Although there are minor variations from state to state, criminal mischief in the third degree is the least serious criminal offense related to property damage. The severity of the crime increases based on the cost incurred. For example, in New York State, property damage exceeding $250 is defined as criminal mischief in the third degree, while damage exceeding $1,500 is defined as a second degree crime.
Criminal mischief is a criminal offense related to the damage of property that a person has no right to damage. It may be done deliberately or it may be the result of carelessness. Criminal mischief that puts the lives of others at risk is a serious offense.

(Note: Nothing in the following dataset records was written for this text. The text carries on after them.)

| compound | symmetry | system | method | relative coherence contribution to the lattice thermal conductivity at room temperature (BTE, HSE06, mass of one element modified) [%] | Γ_4ph/Γ_total of heat-carrying modes (300 K, BTE, HSE06, modified mass for one element) [%] | κ_L-weighted median phonon MFP at room temperature (HSE06 BTE, one element's atomic mass modified) [nm] | a-axis lattice thermal conductivity at room temperature (BTE, HSE06, atomic mass of one element modified) [W/m·K] | BTE-calculated LTC along the b axis at room temperature using the HSE06 hybrid functional with one element assigned a different mass [W/m·K] | HSE06 phonon thermal conductivity in the c direction at room temperature from the Boltzmann transport equation with the mass of one atomic species changed [W/m·K] |
|---|---|---|---|---|---|---|---|---|---|
| SrMg2Ga2N4 | P4/m | temperature: 300, mass of: Mg, mass: 70.0 | Boltzmann equation in the hybrid HSE06, with Mg's mass set to 70 | 4.28 | 7.0 | 20.9 | 5.00 | 5.00 | 10.73 |
| ZnBeSe2 | I-42d, no. 122 | temperature: 300, grain: 20, mass of: Be, mass: 65.4 | Boltzmann equation in the hybrid HSE06, with Be's mass set to 65.4 | 1.29 | 9.4 | 130.9 | 18.61 | 18.61 | 17.82 |
| CaHgO2 | R-3m, no. 166 | temperature: 300, mass of: Ca, mass: 175.0 | Boltzmann equation in the hybrid HSE06, with Ca's mass set to 175 | 0.68 | 9.1 | 77.5 | 10.77 | 10.77 | 22.62 |
| gittinsite (CaZrSi2O7) | - | temperature: 300, mass of: Ca, mass: 10.0 | Boltzmann equation in the hybrid HSE06, with Ca's mass set to 10 | 12.54 | 17.1 | 14.4 | 3.62 | 3.07 | 4.85 |
| chalcopyrite ZnSiAs2 | I-42d | temperature: 300, mass of: Si, mass: 65.4 | Boltzmann equation in the hybrid HSE06, with Si's mass set to 65.4 | 0.91 | 8.2 | 267.3 | 20.36 | 20.36 | 21.66 |
| orthorhombic ZnGeN2 | Pna21, no. 33 | temperature: 300, mass of: Ge, mass: 28.1 | Boltzmann equation in the hybrid HSE06, with Ge's mass set to 28.1 | 0.35 | 3.4 | 733.9 | 50.00 | 50.44 | 56.14 |
| Sr2ZnS3 | Pnma | temperature: 300, mass of: Sr, mass: 137.3 | Boltzmann equation in the hybrid HSE06, with Sr's mass set to 137.3 | 10.15 | 8.7 | 21.8 | 1.29 | 2.37 | 1.15 |
| ordered Hg0.5Zn0.5O | R-3m, no. 166 | temperature: 300, mass of: Hg, mass: 107.9 | Boltzmann equation in the hybrid HSE06, with Hg's mass set to 107.9 | 3.70 | 8.8 | 17.4 | 5.37 | 5.37 | 10.83 |
| Lu2S3 | R-3c | temperature: 300, mass of: Lu, mass: 90.0 | Boltzmann equation in the hybrid HSE06, with Lu's mass set to 90 | 2.65 | 5.3 | 66.8 | 6.33 | 6.33 | 7.85 |
| CuPt-ordered GaAlAs2 | R3m | temperature: 300, mass of: Al, mass: 37.4 | Boltzmann equation in the hybrid HSE06, with Al's mass set to 37.4 | 0.15 | 9.1 | 242.3 | 45.31 | 45.31 | 38.81 |
| In2AlP3 | I-4m2 | temperature: 300, mass of: Al, mass: 69.7 | Boltzmann equation in the hybrid HSE06, with Al's mass set to 69.7 | 0.07 | 21.2 | 505.8 | 52.38 | 52.38 | 34.96 |
| Rb2TiSi3O9 | P63/m, no. 176 | temperature: 300, mass of: Ti, mass: 178.5 | Boltzmann equation in the hybrid HSE06, with Ti's mass set to 178.5 | 15.98 | 12.3 | 31.8 | 2.15 | 2.15 | 2.92 |
| Zn4OS3 | P-43m, no. 215 | temperature: 300, mass of: O, mass: 32.1 | Boltzmann equation in the hybrid HSE06, with O's mass set to 32.1 | 2.12 | 13.1 | 251.5 | 16.52 | 16.52 | 16.52 |
| Ag2ZnGeTe4 | I-4, no. 82 | temperature: 300, mass of: Ge, mass: 118.7 | Boltzmann equation in the hybrid HSE06, with Ge's mass set to 118.7 | 4.85 | 21.5 | 87.0 | 1.63 | 1.63 | 1.62 |
| ZnSnNb2O8 | C2/c, no. 15 | temperature: 300, grain: 20, mass of: Sn, mass: 47.9 | Boltzmann equation in the hybrid HSE06, with Sn's mass set to 47.9 | 15.15 | 11.5 | 24.5 | 4.28 | 3.22 | 5.72 |
| zinc-blende CdS | F-43m | temperature: 300, mass of: S, mass: 12.0 | Boltzmann equation in the hybrid HSE06, with S's mass set to 12 | 1.00 | 24.0 | 360.6 | 19.35 | 19.35 | 19.35 |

According to Article 145.05 of the New York Penal Law, criminal mischief in the third degree includes damage to the motor vehicle of another person, and breaking into a vehicle to steal property or damage to property that exceeds $250. In Ohio, criminal mischief in the third degree includes defacing, damaging or destroying property; using stink bombs, smoke generators or other devices that can cause public alarm; moving or damaging bench marks, boundary markers or monuments; and setting fire to someone else's property. If any of these offenses put people in harm's way, then the crime becomes a misdemeanor of the first degree, with sterner consequences.
The consequences themselves vary from state to state. For example, criminal mischief in the third degree is punishable by a fine of $250 and up to 90 days in jail in Kentucky. However, in Connecticut, it is punishable with up to six months in jail and a $1,000 fine.